When myths are written down, or printed by machine, errors and omissions are bound to occur.  These then get passed on, sometimes by the thousands (especially since the advent of the printing press and then, modern reproduction methods.) The sacred oral tradition, however, safeguards against this.  As, for example, in the case of much of Indian mythology.

The Rig Veda is the world's oldest collection of living sacred literature that is still chanted in the form of hymns and prayers.
It incorporates ancient India's traditions, deities and religious rituals but this is also part of the heritage of the whole human race. The Vedas are an important repository of ancient knowledge. The world view as expressed in the oral tradition of ancient Indo-european people is unique, and it has survived because it was transmitted accurately from one generation to another by word of mouth over 5, 000 years, and perhaps even millenia longer.

Naturally, people have asked the question whether there have not been error of addition or omission, interpolation and mutilation during this process of transmission. Friedrich Maximilian Müeller (1823-1900) was the German philologist and Orientalist who introduced to the West The Sacred Books of the East.
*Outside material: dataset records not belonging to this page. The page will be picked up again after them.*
Simulation summary

Crystal  Space group  Case  Theory  Remark  Result  experiment
SnBi2Te4  R-3m  -  rVV10  -  formation energy from the elements -0.25 eV/atom  formation enthalpy -170.5 kJ/mol (298 K, EMF)
Ca<sub>2</sub>Cd<sub>3</sub>Se<sub>4</sub>Te  Cm  -  CAM-B3LYP  -  calculated minimum vertical band gap 4.338 eV  -
SrGa2P2  R-3m  -  PBEsol+D3(BJ)  -  formation energy from the elements -0.70 eV/atom  -
Cs<sub>2</sub>SrCaBr<sub>6</sub>  Fm-3m  -  DFT-PBEsol  -  average volume per atom 38.3 A^3/atom  -
AgAlSiS<sub>4</sub>  I-4  -0.5% biaxial strain in the (001) plane  M06-HF  -  calculated minimum vertical band gap 9.193 eV  -
AgCu<sub>5</sub>Sn<sub>2</sub>  Amm2  -  hybrid DFT (HSE06)  doubtful  electronic density of states near the Fermi level (within about 0.2 eV) 0.216 states/eV per atom  -
Cu<sub>2</sub>ZnHfS<sub>4</sub>  I-42m  +1.6% biaxial strain in the (001) plane, other dimensions held  PBEsol+U  -  elastic strain energy 5.071 meV atom⁻¹; average in-plane normal stress (+ tensile, − compressive) 2.660 GPa  -
Cu<sub>2</sub>InAlSe<sub>3</sub>S  P1  -  hybrid DFT (HSE06)  -  lattice constant a 5.663 Å; unit-cell parameter b 5.657 Å; lattice parameter c 6.877 Å; volumetric mass density 4.962 g/cm^3; mean nearest-neighbour distance 2.364 Å  -
α-Ti  P63/mmc  +1% biaxial strain in the (10-10) plane  optB86b-vdW  -  average volume per atom 17.1 A^3/atom  unstrained Ti (P63/mmc): volume 17.66 Å³/atom (diffraction)
Cd4MgSeTe4  I-4m2  -  PET-OMAD-S (machine-learned potential)  without LO-TO splitting  highest-frequency Γ mode without LO–TO splitting 270 cm⁻¹  -
Ni<sub>2</sub>CuZn<sub>5</sub>  I4/mmm  -  vdW-DF-cx  -  average volume per atom 12.0 A^3/atom  -
Y<sub>3</sub>ScC<sub>2</sub>Se<sub>2</sub>  P3m1  -  PET-OMat-S (machine-learned potential)  -  elastic stiffness constant C<sub>44</sub> 69.25 GPa; Hill-averaged Poisson ratio 0.220; aggregate compressional wave velocity V<sub>P</sub> 6.019 km s⁻¹; v<sub>t</sub> (polycrystal) 3.605 km s⁻¹; Debye temperature (elastic) 442.2 K  -
La2CaAl  P4/mmm  -  MACE-MPA-0 (machine-learned potential)  without LO-TO splitting  highest-frequency Γ mode without LO–TO splitting 191 cm⁻¹  -
wurtzite AlN  P63mc  -  DD-r2SCANH  -  calculated band gap 6.67 eV  band gap 6.2 eV (adamantine, 300 K)
Ag8SF6  R-3  -  DFT (r2SCAN)  without LO-TO splitting  highest-frequency Γ mode without LO–TO splitting 354 cm⁻¹  -
half-Heusler NbRuSb  -  -  DFT (r2SCAN)  -  lattice constant a 6.162 Å; volumetric mass density 8.962 g/cm^3; mean nearest-neighbour distance 2.668 Å  a = 6.137 Å (experimental value quoted from Evers et al.)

DFT results

| crystal | system | functional | remark | Bader charge of Rh (ground state) [e] | Bader charge of Rh (with the core hole, counting its charge) [e] |
|---|---|---|---|---|---|
| bare Rh(111) | surface Rh atom (bonded to 9 Rh, and to S of the adsorbate; 0.1 Å above the adsorbate-free surface's top heavy atom; one of 2 alike) beside intact adsorbed EtSH, coverage 1.01 per nm² | r²SCAN on r²SCAN+rVV10 geometries | at best metastable, as a reacted form is lower | -0.01 | -0.11 |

Simulation summary

[DFT-HSE06] MnPt5 (space group P4/mmm) (remark: not the ground state): computed band gap = 0.00 eV
[DFT-HSE06] CaZrP2O8 (space group C2/m): computed band gap = 5.50 eV
[evGW0@r²SCAN] ordered Mg0.5Cd0.5Te0.5S0.5 (space group Pm), sheared by +3.6% between the [001] and [010] axes: computed band gap = 2.34 eV
[DFT-PBEsol] beta-B2O3 (space group Cmc21): computed band gap = 8.41 eV; vs expt.: B2O3 (amorphous): optical gap 7.2 eV (UV absorption edge)
[N12-SX] Mg2Pt (space group I4/mcm): computed band gap = 0.00 eV
[LAK] Li4GaBr5 (space group I4/m): computed band gap = 3.22 eV
[DFT-HSE06] L12 NbRu3, biaxial ε_∥ = -2.4%, (111) plane: computed band gap = 0.00 eV; vs expt.: unstrained NbRu3 (phase not stated): band gap 0 eV (a metal, no gap)
[PBEsol+D3(BJ)] Au3CuAg2 (space group C2/m), ε_[010] = +3%, uniaxial: computed band gap = 0.00 eV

Calculated properties

[ωB97X-D3(BJ)] MoBr₄ + AlCl₃ → MoBr₃Cl + AlBrCl₂ (gas-phase ligand exchange): Mo-Br distance (reacting bond in the first reactant) = 2.36 Å, Mo-Br Mayer bond order (reacting bond in the first reactant) = 1.17, Hirshfeld charge on the Mo in the first reactant = 0.49 e, Al-Cl distance (reacting bond in the second reactant) = 2.07 Å, Al-Cl Mayer bond order (reacting bond in the second reactant) = 1.27, Hirshfeld charge on the Al in the second reactant = 0.54 e
[ωB97X-D3(BJ)] gas-phase reaction MoO2Br2 + Si(OH)(CH3)(OSiH3)2 → MoO2(OSi(CH3)(OSiH3)2)Br + HBr, second reactant: a molecular model of a silanol beside a methyl; surface modeled: a low-k organosilicate: Mo-Br distance (reacting bond in the first reactant) = 2.38 Å, Mo-Br Mayer bond order (reacting bond in the first reactant) = 1.03, Hirshfeld charge on the Mo in the first reactant = 0.83 e, H-O distance (reacting bond in the second reactant) = 0.96 Å, H-O Mayer bond order (reacting bond in the second reactant) = 0.93
[ωB97X-D3(BJ)] gaseous MoBr2(CO)3⁺, doublet, cation of: dibromotricarbonylmolybdenum: Mo-Br distance (center to ligand) = 2.353 Å, shortest Mo-C distance (center to ligand) = 2.090 Å, longest Mo-C distance (center to ligand) = 2.141 Å, Br-Mo-Br angle = 136 degrees, smallest Br-Mo-C angle = 89 degrees, largest Br-Mo-C angle = 112 degrees
[ωB97X-D3(BJ)] gaseous MoBr(CO)4, name: bromotetracarbonylmolybdenum: Mo-Br distance = 2.476 Å, shortest Mo-C distance (center to ligand) = 1.988 Å, longest Mo-C distance (center to ligand) = 2.110 Å, smallest Br-Mo-C angle = 89 degrees, largest Br-Mo-C angle = 134 degrees, smallest C-Mo-C angle = 84 degrees
[ωB97X-D3(BJ)] entrance-channel complex of the gas-phase MoO₂Br₂ + AlI₃ → MoO₂BrI + AlBrI₂ exchange reaction, singlet spin state: Mo-Br distance (bond that the reaction breaks) = 2.37 Å, Mo-Br Mayer bond order (bond that the reaction breaks) = 1.17, Al-I distance (bond that the reaction breaks) = 2.53 Å, Al-I Mayer bond order (bond that the reaction breaks) = 0.80, Mo-I distance (bond that the reaction forms) = 3.13 Å, Mo-I Mayer bond order (bond that the reaction forms) = 0.49
[ωB97X-D3(BJ)] abstraction reaction MoO₂Br₂ + SiH₃ → MoO₂Br + SiH₃Br in the gas phase: Mo-Br distance (reacting bond in the first reactant) = 2.38 Å, Mo-Br Mayer bond order (reacting bond in the first reactant) = 1.03, Hirshfeld charge on the Mo in the first reactant = 0.83 e
[ωB97X-D3(BJ)] product adduct in the gas-phase ligand-exchange reaction of MoBr₄ with AlH₃ to give MoHBr₃ and AlH₂Br, multiplicity = 3: Mo-Br distance (bond that the reaction breaks) = 4.11 Å, Mo-Br Mayer bond order (bond that the reaction breaks) = 0.02, Al-H distance (bond that the reaction breaks) = 3.35 Å, Al-H Mayer bond order (bond that the reaction breaks) = 0.00, Mo-H distance (bond that the reaction forms) = 1.65 Å, Mo-H Mayer bond order (bond that the reaction forms) = 0.98
[ωB97X-D3(BJ)] gas-phase reaction MoO2Br2 + cyclo[NHSiH2NHSiH2] → MoO2(NHSiH2NHSiH2Br)Br, second reactant: a molecular model of a silazane ring of two Si; surface modeled: silicon nitride: Mo-Br distance (reacting bond in the first reactant) = 2.38 Å, Mo-Br Mayer bond order (reacting bond in the first reactant) = 1.03, Hirshfeld charge on the Mo in the first reactant = 0.83 e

At the r²SCAN+rVV10 level, the reaction Si-O + HF → Si-F + H-O of one molecule with one Si-O bond in organosilicate glass (SiCOH) with two methyl groups to three Si (modelled as Si27C18O45H54) (at one 1.61 Å bond picked as typical, with the attacked Si bonded to 4 O, and the leaving O to 2 Si at an angle of 145° to the bond, with the molecule beside it, before it reacts) (remark: the glass is a bond-switching model) shows a distance of the departing oxygen atom from the attacked silicon atom of 1.61 Å, a Si(attacked)–F(molecule) distance of 4.01 Å, a d(F_molecule–H_transferred) of 0.95 Å and a distance d(O–H) between the leaving and transferred atoms of 4.28 Å. At the r²SCAN+rVV10 level, the reaction Si-O + HCl → Si-Cl + H-O of one molecule with one Si-O bond in PSG with a 1:8 P:Si atomic ratio (modeled as Si₃₂P₄O₇₄) (at one 1.63 Å bond picked as typical, with the attacked Si bonded to 4 O, and the leaving O to 2 Si at an angle of 156° to the bond, at the transition state) (remark: the glass is a bond-switching model; the highest of 3 saddles; a higher saddle may lie on the way) shows a distance of the departing oxygen atom from the attacked silicon atom of 2.49 Å, a Si(attacked)–Cl(molecule) distance of 2.17 Å, a d(Cl_molecule–H_transferred) of 2.72 Å and a distance d(O–H) between the leaving and transferred atoms of 0.98 Å. According to r²SCAN+rVV10, the reaction Si-O + H2O → Si-OH + H-O of one molecule with one Si-O bond in vitreous SiO₂ (at one 1.65 Å bond picked for a low product, with the attacked Si bonded to 4 O, and the leaving O to 2 Si at an angle of 157° to the bond, with the molecule beside it, before it reacts) (remark: a learned potential made the glass) has a distance of the departing oxygen atom from the attacked silicon atom of 1.72 Å, a Si(attacked)–O(molecule) distance of 1.93 Å, a d(O_molecule–H_transferred) of 0.98 Å and a distance d(O–H) between the leaving and transferred atoms of 2.34 Å. At the r²SCAN+rVV10 level, the reaction Si-OH + HF → Si-F + H2O of one molecule with one Si-OH bond in OH-containing amorphous SiO₂ (OH/Si molar ratio 1/6, cell composition Si₃₆O₇₅H₆) (at one 1.6 Å bond picked for a low product, with the attacked Si bonded to 4 O, and the leaving O to 1 H and 1 Si at an angle of 118° to the bond, with the molecule beside it, before it reacts) (remark: the glass is a bond-switching model) shows a distance of the departing oxygen atom from the attacked silicon atom of 1.61 Å, a Si(attacked)–F(molecule) distance of 3.47 Å, a d(F_molecule–H_transferred) of 0.95 Å and a distance d(O–H) between the leaving and transferred atoms of 3.82 Å. At the r²SCAN+rVV10 level, the reaction Si-O + HF → Si-F + H-O of one molecule with one Si-O bond in fluorosilicate glass (SiOF) with 7% F (modelled as Si36F8O68) (at one 1.62 Å bond picked as typical, with the attacked Si bonded to 4 O, and the leaving O to 2 Si at an angle of 142° to the bond, in the product) (remark: the glass is a bond-switching model) shows a distance of the departing oxygen atom from the attacked silicon atom of 2.99 Å, a Si(attacked)–F(molecule) distance of 1.60 Å, a d(F_molecule–H_transferred) of 1.98 Å and a distance d(O–H) between the leaving and transferred atoms of 0.97 Å.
Computed values

At the r2SCAN with HSE06 band edges level, Mg incorporated on the Cu sublattice in CuO8W2Y [P-1, #2] (Δμ at the growth limit of lowest defect ΔH_f) (remark: further charges may be stable) shows a formation energy (E_F = E_g/2) of 1.03 eV.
{"formula": "Ba2SnS4", "sg": "P21/c", "xc": "r2SCAN+rVV10", "elastic constant (C46) [GPa]": -1.7}
{"formula": "MnTi(BO3)2", "sg": "R-3", "xc": "r2SCAN+U", "elastic constant (C15) [GPa]": 0.4}
{"formula": "Y4IrSn3", "sg": "Pmm2", "xc": "r2SCAN meta-GGA", "elastic constant (C11) [GPa]": 104, "elastic constant (C12) [GPa]": 67.4, "elastic constant (C13) [GPa]": 50.7, "elastic constant (C22) [GPa]": 105, "elastic constant (C23) [GPa]": 45.1, "elastic constant (C33) [GPa]": 146}
{"formula": "Mg2ZrZn6", "sg": "P6/mmm", "xc": "r2SCAN meta-GGA", "elastic constant (C11) [GPa]": 159, "elastic constant (C12) [GPa]": 53.7, "elastic constant (C13) [GPa]": 48.3, "elastic constant (C33) [GPa]": 109, "elastic constant (C44) [GPa]": 28.8}
{"formula": "YbRe3O12", "sg": "P63/m", "xc": "r2SCAN meta-GGA", "elastic constant (C11) [GPa]": 34.4, "elastic constant (C12) [GPa]": 19.6, "elastic constant (C13) [GPa]": 23.2, "elastic constant (C33) [GPa]": 66.8, "elastic constant (C44) [GPa]": 8.4}
{"formula": "Mg4RhPd", "sg": "P4/mmm", "xc": "r2SCAN meta-GGA", "elastic constant (C11) [GPa]": 130, "elastic constant (C12) [GPa]": 60.2, "elastic constant (C13) [GPa]": 53.2, "elastic constant (C33) [GPa]": 68.0, "elastic constant (C44) [GPa]": 62.7, "elastic constant (C66) [GPa]": 55.9}
{"formula": "CuC4ONH7Cl", "sg": "C2/m", "xc": "r2SCAN+rVV10", "elastic constant (C11) [GPa]": 18.6, "elastic constant (C12) [GPa]": 10.8, "elastic constant (C13) [GPa]": 15.6, "elastic constant (C22) [GPa]": 16.9, "elastic constant (C23) [GPa]": 9.1, "elastic constant (C33) [GPa]": 29.2}
{"formula": "nickel(II) hexafluoroantimonate (NiSb2F12)", "sg": "P-1", "xc": "r2SCAN+U+rVV10", "elastic constant (C44) [GPa]": 22.8, "elastic constant (C55) [GPa]": 24.7, "elastic constant (C66) [GPa]": 21.2, "elastic constant (C14) [GPa]": -5.4, "elastic constant (C15) [GPa]": -3.0, "elastic constant (C16) [GPa]": 1.7}
{"formula": "Sc3Rh4Si4", "sg": "Immm", "xc": "r2SCAN meta-GGA", "elastic constant (C44) [GPa]": 64.4, "elastic constant (C55) [GPa]": 84.4, "elastic constant (C66) [GPa]": 96.1}
{"formula": "Hg2Br3F", "sg": "C2/m", "xc": "r2SCAN+rVV10", "elastic constant (C11) [GPa]": 21.3, "elastic constant (C12) [GPa]": 10.1, "elastic constant (C13) [GPa]": 8.7, "elastic constant (C22) [GPa]": 18.2, "elastic constant (C23) [GPa]": 9.4, "elastic constant (C33) [GPa]": 20.8}
{"formula": "Sc3Zr3TiN8", "sg": "R-3m", "xc": "r2SCAN meta-GGA", "elastic constant (C11) [GPa]": 454, "elastic constant (C12) [GPa]": 114, "elastic constant (C13) [GPa]": 108, "elastic constant (C33) [GPa]": 401, "elastic constant (C44) [GPa]": 155, "elastic constant (C14) [GPa]": -4.7}
{"formula": "Sr2RhGe", "sg": "R3m", "xc": "r2SCAN+rVV10", "elastic constant (C11) [GPa]": 69.7, "elastic constant (C12) [GPa]": 39.6, "elastic constant (C13) [GPa]": 9.9, "elastic constant (C33) [GPa]": 38.4, "elastic constant (C44) [GPa]": 3.8, "elastic constant (C14) [GPa]": 1.6}
{"formula": "WAlGe", "sg": "Fdd2", "xc": "r2SCAN meta-GGA", "elastic constant (C44) [GPa]": 63.7, "elastic constant (C55) [GPa]": 123, "elastic constant (C66) [GPa]": 102}
{"formula": "Co5RhO8", "sg": "R-3m", "xc": "r2SCAN+U", "elastic constant (C11) [GPa]": 316, "elastic constant (C12) [GPa]": 138, "elastic constant (C13) [GPa]": 150, "elastic constant (C33) [GPa]": 372, "elastic constant (C44) [GPa]": 71.6, "elastic constant (C14) [GPa]": 20.2}
{"formula": "Sc2RhSn6", "sg": "Cmmm", "xc": "r2SCAN meta-GGA", "elastic constant (C44) [GPa]": 38.7, "elastic constant (C55) [GPa]": 48.6, "elastic constant (C66) [GPa]": 41.7}
{"formula": "ytterbium orthoaluminate (YbAlO3)", "sg": "Pnma", "xc": "r2SCAN meta-GGA", "elastic constant (C11) [GPa]": 332, "elastic constant (C12) [GPa]": 156, "elastic constant (C13) [GPa]": 134, "elastic constant (C22) [GPa]": 368, "elastic constant (C23) [GPa]": 147, "elastic constant (C33) [GPa]": 384}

 In his book, India: What Can It Teach Us? he repeatedly emphasized the uniqueness of the Vedas (The Rig or Royal Veda is one of many; it is considered the oldest one.) and awakened interest in Indology among educated people. He wrote:

                             "Entirely by Memory: This may sound startling, but -- what will sound still more startling,
                             and yet is a fact that can easily be ascertained by anybody who doubts it -- at the present
                             moment, if every MS of the Rig Veda were lost, we should be able to recover the
                             whole of it - from memory of the Srotriyas in India. These native students learn the
                             Veda by heart, and then they learn it from the mouth of their Guru, never from a MS, still
                             less from my printed edition, -- and after a time they teach it again to their pupils." I have
                             had such students in my room at Oxford, who not only could repeat these hymns, but
                             who repeated them with the proper accents (for the Vedic Sanskrit has accents like
                             Greek), nay who, when looking through my printed edition of the Rig Veda, could point
                             out a misprint without the slightest hesitation.

                              “Of course, this learning by heart is carried on under a strict discipline;  it is, in fact,
                              considered as a sacred duty. A native friend of mine, himself  a very distinguished
                              Vedic scholar, tells me that a boy, who is to be brought up as a student of
                              the Rig-Veda, has to spend about eight years in the house of his teacher.
                              He has to learn ten books: First, the hymns of the Rig-Veda; then a prose treatise on sacrifices,
                              called the Brahmana; then the so-called Forest-book or Aranyaka;
                              then the rules of domestic ceremonies; and lastly, six treatises on pronunciation,
                              grammar, etymology, metre, astronomy, and ceremonial.

                              “These ten books, it has been calculated, contain nearly 30,000 lines, each line
                              reckoned as thirty-two syllables. “A pupil studies every day, during the eight years of
                              his theological apprenticeship, except on the holidays, which are called "non-reading
                              days". There being 360 days in a lunar year, the eight years would give him 2,880
                              days. Deduct from this 384 holidays, and you get 2,496 working days during the eight
                              years. If you divide the number of lines, 30,000, by the number of working days, you get
                              about twelve lines to be learnt each day, though much time is taken up for practicing
                              and rehearsing what has been learnt before.

                              "Now this is the state of things at present, though I doubt whether it would last much
                              longer and I always impress on my friends in India, and therefore impress on those
                              who will soon be settled as Civil Servants in India, the duty of trying to learn all that
                              can still be learnt from these living libraries. Much ancient Sanskrit lore will be
                              lost for ever when that of Stotriyas becomes extinct."